By Sam Bougedda
In a note to clients Monday, Jefferies analyst Brent Thill said they met with close to 20 security vendors at RSA, and while security remains the clear-cut priority of companies and should continue to rise as a percent of IT, macro concerns are beginning to surface.
According to Thill, most companies indicated healthy demand, but there has been an inkling of increased spending scrutiny/rationalization.
As a result, Jefferies believes this will benefit platforms that can consolidate numerous categories cost-efficiently.
"While feedback was mixed across our meetings (and generally positive), there was a notable uptick in the number of vendors seeing increased buyer scrutiny (purchasing committees or extra CFO approval required). This has led to some deal cycle elongation although none of the public vendors we met noted any slowdown or close rate deterioration," wrote Thill.

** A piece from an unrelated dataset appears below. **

compound & functional & remark & formation energy [eV/atom] \\
\hline
Hf79N21 glass (at.%) & ML-r2SCAN & a learned potential made the glass & -0.61 \\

"We view the solutions best equipped to weather a worsening economy as low priced high ROI tool, consolidators of spend & software delivered. This could be further simplified to 'must haves' vs 'nice to haves' and performance of companies in Mar 2020 serves as an indicator of who should have success."
The analyst added that those seeing early signs of macro tend to have shorter sales cycles. Jefferies' revealed that its recommended cyber basket includes CrowdStrike Holdings Inc. (NASDAQ:CRWD), Microsoft (NASDAQ:MSFT), Palo Alto Networks (NASDAQ:PANW), and Varonis Systems (NASDAQ:VRNS).